Tuesday, July 1, 2014

My Days at Camp

Five days a week, I am surrounded by dozens of kids aged four to about six.  Apparently sometime this spring I lost my ever-loving mind and decided it would be a good idea to teach at the summer day camp held at my church, giving up my summer opportunity to sleep in and spend the mornings in my pajamas watching cartoons with my kids and not showering.

As it turns out, it was not a good idea.  It was a great idea.

I get to jog around on the grass and encourage kids to "Chase Teacher Steven," a game that is infinitely more fun than "Chase Teacher Sarah" would be.  Teacher Steven is young, lanky, has about 2.5% body fat, and stands about six feet tall.  Chasing him is fun for the kids.  Chasing me would be more akin to cow tipping.


There are so many cool things about teaching at Camp Notgoingtosaytherealnameinanefforttomaintainalittlebitofprivacyformyselfandmystudents.  First of all, the energy level of these kids is off the freakin' charts.  Even after a couple rounds of Chase Teacher Steven, they are still as jacked up as if we had handed them each a king-sized Pixie Stick on their way inside the building.  They land in our large group room and we teachers have to make sure we remember to check our pride at the door because we are about ready to get crazy up in this hiz-ouse.  We jump on one leg, spin around, shake our bodies like a Polaroid picture, and march around the space along with the kids.  Even if they aren't winded by the time that one song is over, the teachers are usually already breathing hard before worship even starts.

Worship is one of my favorite things to do at Camp.  The kids get so into it and I love to hear their little voices screaming praise at the top of their lungs.  The songs get stuck in my head so deeply that I often find myself at my night job standing in the server bar bouncing around and singing "Everlasting Love" or "Big God Story" while I wait for the bartender to give me my martinis and old fashioneds.  (For those of you who don't live in Wisconsin, Google "brandy old fashioned" and prepare to have your cocktail-making mind blown.)

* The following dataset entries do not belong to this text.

S -15.442 0.195 -10.023
S -5.615 1.948 -9.954
S -11.943 -4.94 -9.692
S -11.866 1.56 -9.715
K -5.568 -1.47 -9.207
K -5.495 5.205 -9.115
K -10.884 -1.709 -8.962
K -11.659 5.116 -8.794
K -14.556 -1.749 -7.577
K -8.098 1.835 -7.563
K -14.348 2.236 -7.625
K -8.124 -5.064 -7.538
K -14.624 -5.417 -7.408
S -7.807 5.228 -6.757
S -7.774 -1.611 -6.653
S -4.475 -3.314 -6.551
S -4.224 3.404 -6.559
S -14.089 5.246 -6.557
S -4.087 0.015 -6.503
S -10.586 3.388 -6.247
S -10.615 -3.414 -6.118
S -10.594 -0.106 -5.746
P -9.514 -1.823 -5.612
P -4.246 -1.663 -5.465
S -7.179 1.288 -4.394
Sn -6.545 -1.242 -4.183
Sn -12.678 -1.024 -4.169
S -13.362 1.639 -4.24
Sn -3.553 2.148 -3.959
S -2.939 -1.925 -3.936
S -8.856 -2.126 -3.617
Sn -9.952 2.285 -3.571
P -6.706 1.551 -2.368
P -13.08 1.698 -2.196
S -5.759 -0.194 -1.875
S -12.123 -0.08 -1.783

K in place of one S atom (K9P8S31Sn8, charge -1), loosely relaxed in r2SCAN:
56
Lattice="-3.5461 6.8096 -8.4088 -3.5461 -6.8096 -8.4088 -12.6957 0 0.3182" pbc="T T T"
S -14.304 -0.133 -14.475
S -7.914 -0.183 -14.45
P -6.741 -1.844 -14.298
P -13.158 -1.788 -14.157
Sn -9.893 -1.319 -12.845
S -10.702 1.294 -12.713
Sn -16.209 -1.213 -12.626
S -17.199 1.3 -12.501
S -6.237 -2.263 -12.35
S -12.73 -1.853 -12.111
Sn -13.559 2.03 -12.105
Sn -7.361 2.389 -12.077
P -16.324 -4.709 -10.671
P -10.265 1.472 -10.679
S -8.95 -3.622 -10.514
P -16.735 1.702 -10.507
S -15.516 3.326 -10.453
S -8.94 0.012 -10.262
S -9.386 3.255 -10.298
S -5.488 -4.89 -10.038
S -15.779 0.06 -9.846
S -5.746 2.088 -9.793
S -12.027 1.318 -9.664
S -11.891 -4.905 -9.603
S -15.044 -3.396 -9.564
K -5.201 5.338 -9.193
K -5.508 -1.765 -9.09
K -10.858 -1.915 -8.918
K -11.708 5.326 -8.939
K -13.773 -0.978 -7.689
K -14.207 2.522 -7.733
K -7.934 -5.07 -7.615
K -8.142 1.737 -7.431
K -14.839 -5.231 -7.132
S -7.88 -1.614 -6.695
S -4.149 3.391 -6.667
S -7.818 5.232 -6.734
S -14.1 5.408 -6.525
S -4.554 -3.476 -6.28
S -4.562 -0.22 -6.349
S -10.633 3.404 -6.319
S -10.538 -3.589 -6.228
P -3.298 -1.855 -5.955
S -10.719 -0.242 -5.882
P -9.586 -1.913 -5.608
S -13.862 1.051 -5.131
Sn -6.201 -1.215 -4.508
Sn -12.765 -0.996 -4.152
S -7.243 1.328 -4.247
Sn -3.256 1.795 -4.12
S -3.107 -1.87 -3.801
S -9.111 -2.22 -3.626
Sn -9.957 2.361 -3.264
P -6.596 1.585 -2.287
S -11.9 0.179 -1.924
S -5.636 -0.063 -1.665

K in place of one S atom (K9P8S31Sn8, charge +2, atomic moments summing to 0.6 μB), loosely relaxed in r2SCAN:
56
Lattice="-3.5461 6.8096 -8.4088 -3.5461 -6.8096 -8.4088 -12.6957 0 0.3182" pbc="T T T"
K -8.709 0.661 -15.341
S -14.161 -0.121 -14.411
P -6.577 -1.701 -14.269
P -13.003 -1.779 -14.249
S -10.807 1.353 -12.809
Sn -9.913 -1.391 -12.597
Sn -16.04 -1.213 -12.631
S -16.882 1.334 -12.574
S -6.228 -1.933 -12.268
S -12.469 -2.032 -12.193
Sn -7.096 2.126 -12.195
Sn -13.559 2.238 -12.01
P -10.306 1.564 -10.822
S -9.144 -3.534 -10.742
P -16.54 1.547 -10.531
S -9.009 3.109 -10.519
S -9.409 -0.169 -10.218
S -15.508 3.246 -10.159
S -15.286 -3.52 -10.109
S -5.727 1.693 -9.988
S -15.541 -0.065 -9.896
S -11.918 -5.043 -9.84
S -5.744 -4.617 -9.823
S -11.992 1.916 -9.742
K -5.516 4.783 -9.337
K -5.396 -1.49 -9.009
K -11.536 5.173 -8.958
K -11.961 -1.528 -8.895
K -8.66 -5.003 -7.762
K -8.244 1.612 -7.629
K -13.912 -4.792 -7.332
K -14.464 1.865 -7.312
S -7.777 5.242 -6.93
S -3.973 -3.347 -6.802
S -7.917 -1.704 -6.835
S -4.233 3.658 -6.525
S -13.99 5.393 -6.55
S -13.994 -1.303 -6.428
S -10.533 3.397 -6.297
S -10.811 -3.36 -6.202
S -4.324 -0.126 -6.133
S -10.718 -0.096 -5.993
P -3.13 -1.757 -5.94
P -9.627 -1.797 -5.734
Sn -6.306 -1.31 -4.548
S -7.248 1.253 -4.538
Sn -12.549 -1.164 -4.205
S -2.8 -2.152 -3.923
S -13.281 1.408 -3.905
Sn -3.483 2.252 -3.774
S -9.137 -2.008 -3.721
Sn -10.026 2.164 -3.658
P -6.706 1.545 -2.575
S -5.546 0.001 -2.017
P -13.021 1.714 -1.85
S -12.303 0.097 -0.919

K in place of one Sn atom (K9P8S32Sn7, charge -1), loosely relaxed in r2SCAN:
56
Lattice="-3.5461 6.8096 -8.4088 -3.5461 -6.8096 -8.4088 -12.6957 0 0.3182" pbc="T T T"
S -7.927 -0.13 -14.693
S -14.232 -0.184 -14.506
P -6.753 -1.757 -14.355
P -13.07 -1.829 -14.216
Sn -9.868 -1.164 -12.838
Sn -16.117 -1.174 -12.711
S -10.675 1.402 -12.722
S -16.937 1.35 -12.567
S -6.381 -1.954 -12.315
K -7.303 1.918 -12.307
S -12.652 -2.046 -12.181
Sn -13.579 2.228 -12.039
P -10.319 1.649 -10.66
S -9.119 -3.546 -10.467
P -16.53 1.533 -10.515
S -15.458 3.26 -10.276
S -9.309 3.326 -10.292
S -15.381 -3.558 -10.159
S -15.364 -0.05 -10.06
S -9.299 -0.004 -10.114
S -5.694 -4.857 -9.913
S -5.52 1.625 -9.755
S -12.162 1.737 -9.759
S -12.041 -4.942 -9.744
K -5.375 4.952 -9.175
K -5.188 -1.621 -9.146
K -11.747 5.076 -8.974
K -11.768 -1.656 -8.941
K -8.079 -5.055 -7.56
K -8.047 1.68 -7.606
K -14.45 1.765 -7.416
K -14.482 -5.08 -7.333
S -7.73 -1.57 -6.769
S -7.739 5.281 -6.762
S -4.15 -3.289 -6.563
S -14.094 -1.388 -6.621
S -14.11 5.319 -6.586
S -4.155 3.389 -6.532
S -10.543 -3.397 -6.432
S -10.491 3.336 -6.4
S -4.389 -0.04 -6.311
S -10.636 -0.108 -6.109
P -3.186 -1.65 -5.937
P -9.538 -1.78 -5.803
Sn -6.228 -1.208 -4.515
Sn -12.744 -1.122 -4.299
S -7.157 1.359 -4.342
S -13.381 1.52 -4.158
S -2.721 -1.734 -3.947
S -9.111 -2.014 -3.776
Sn -3.597 2.229 -3.816
Sn -9.965 2.186 -3.629
P -6.71 1.6 -2.314
P -13.036 1.655 -2.098
S -5.723 -0.017 -1.684
S -12.129 -0.026 -1.503

P in place of one S atom (K8P9S31Sn8, charge -1), loosely relaxed in r2SCAN:
56
Lattice="-3.5461 6.8096 -8.4088 -3.5461 -6.8096 -8.4088 -12.6957 0 0.3182" pbc="T T T"
S -7.885 -0.166 -14.671
S -14.223 -0.15 -14.496
P -6.725 -1.804 -14.371
P -13.068 -1.797 -14.192
Sn -9.796 -1.158 -12.844
Sn -16.15 -1.164 -12.729
S -10.657 1.385 -12.737
S -16.956 1.402 -12.593
S -6.318 -2.04 -12.342
S -12.666 -2.036 -12.162
Sn -7.138 2.418 -12.2
Sn -13.52 2.278 -12.066
P -10.256 1.607 -10.698
P -16.578 1.599 -10.548
S -9.112 -3.533 -10.418
S -9.106 3.252 -10.375
S -15.446 -3.562 -10.257
S -15.447 3.266 -10.241
S -9.319 -0.055 -10.09
S -15.568 -0.032 -9.967
S -5.71 -4.918 -9.915
S -5.667 1.814 -9.903
S -12.054 -4.949 -9.75
S -12.051 1.893 -9.754
K -5.363 -1.669 -9.153
K -5.376 5.067 -9.076
K -11.682 5.124 -8.971
K -11.742 -1.695 -8.894
K -8.048 -5.05 -7.55
K -8.087 1.624 -7.549
K -14.518 -5.072 -7.369
K -14.388 1.684 -7.404
S -7.699 -1.583 -6.739
S -7.732 5.294 -6.737
S -4.246 -3.384 -6.564
S -14.121 -1.535 -6.629
S -4.123 3.348 -6.571
S -14.082 5.298 -6.606
S -10.499 -3.416 -6.383
S -4.384 -0.094 -6.389
S -10.495 3.373 -6.4
S -10.619 -0.116 -6.109
P -3.227 -1.744 -5.96
P -9.519 -1.76 -5.787
Sn -6.138 -1.157 -4.511
S -7.118 1.406 -4.333
Sn -12.914 -1.31 -4.173
S -13.483 1.392 -4.177
P -2.829 -1.832 -3.86
S -9.094 -2.009 -3.751
Sn -3.605 2.175 -3.811
Sn -9.961 2.179 -3.658
P -6.705 1.624 -2.297
P -13.069 1.616 -2.148
S -5.707 0.004 -1.679
S -12.115 -0.036 -1.534

Sn in place of one S atom (K8P8S31Sn9, charge -2), loosely relaxed in r2SCAN:
56
Lattice="-3.5461 6.8096 -8.4088 -3.5461 -6.8096 -8.4088 -12.6957 0 0.3182" pbc="T T T"
S -14.187 -0.146 -14.595
S -7.808 -0.205 -14.541
P -6.642 -1.863 -14.294
P -13.027 -1.766 -14.253
Sn -9.765 -1.212 -12.812
Sn -16.179 -1.226 -12.702
S -10.683 1.327 -12.736
S -17.022 1.345 -12.607
S -6.115 -2.124 -12.331
S -12.682 -1.983 -12.202
Sn -13.593 2.289 -12.131
Sn -7.237 2.501 -12.099
P -10.324 1.581 -10.7
P -16.647 1.555 -10.574
S -9.197 3.256 -10.396
S -9.121 -3.489 -10.283
S -15.513 3.237 -10.307
S -15.448 -3.537 -10.186
S -9.342 -0.041 -10.057
S -15.638 -0.06 -9.959
S -5.634 -5.065 -9.859
S -5.717 1.773 -9.895
S -12.13 -4.854 -9.762
S -12.132 1.849 -9.781
K -5.483 -1.746 -9.223
K -11.733 5.113 -8.999
K -11.75 -1.674 -8.905
K -5.112 5.04 -8.915
K -8.085 -5.032 -7.512
K -8.006 1.572 -7.54
K -14.388 1.683 -7.454
K -14.505 -5.05 -7.324
S -7.711 -1.674 -6.75
S -4.269 -3.363 -6.669
S -14.155 -1.475 -6.718
S -7.653 5.322 -6.738
S -4.528 -0.059 -6.648
S -14.043 5.288 -6.613
S -4.042 3.299 -6.506
S -10.4 3.379 -6.482
S -10.582 -3.391 -6.39
S -10.545 -0.07 -6.169
P -3.31 -1.66 -6.11
P -9.533 -1.76 -5.816
Sn -6.092 -1.064 -4.517
S -7.11 1.548 -4.291
Sn -12.889 -1.294 -4.182
S -13.427 1.475 -4.161
S -9.121 -2.029 -3.77
Sn -3.461 1.644 -3.751
Sn -9.904 2.231 -3.7
Sn -3.023 -1.465 -3.577
P -6.732 1.728 -2.233
P -12.983 1.611 -2.119
S -11.954 -0.032 -1.608
S -5.794 0.056 -1.644

Sn in place of one S atom (K8P8S31Sn9, charge -1, atomic moments summing to 0.5 μB), loosely relaxed in r2SCAN:
56
Lattice="-3.5461 6.8096 -8.4088 -3.5461 -6.8096 -8.4088 -12.6957 0 0.3182" pbc="T T T"
S -14.198 -0.167 -14.563
S -7.805 -0.194 -14.535
P -6.662 -1.856 -14.276
P -13.031 -1.795 -14.232
Sn -9.777 -1.218 -12.811
Sn -16.115 -1.198 -12.711
S -10.679 1.316 -12.717
S -17.028 1.328 -12.62
S -6.182 -2.134 -12.289
S -12.663 -1.988 -12.183
Sn -13.579 2.209 -12.073
Sn -7.276 2.475 -12.073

Sometimes I have to sit out in the hallway with the kid who is afraid of the hot dog obsessed puppet with no eyes.  Then there was that one day when I filled in for the woman who usually brings the freeze pop obsessed puppet to life.  As I crawled behind the puppet theater wall and put the puppet on my hand, the significantly more youthful teacher in charge of the other puppet warned me, "Your arm is going to get really, really tired."  As it turned out, the muscles in my arm were set on fire, but I was so distracted by the burning sensation in my thigh muscles as I held my body in a squatting position for ten minutes that I barely noticed until later that my arm had turned into Jello.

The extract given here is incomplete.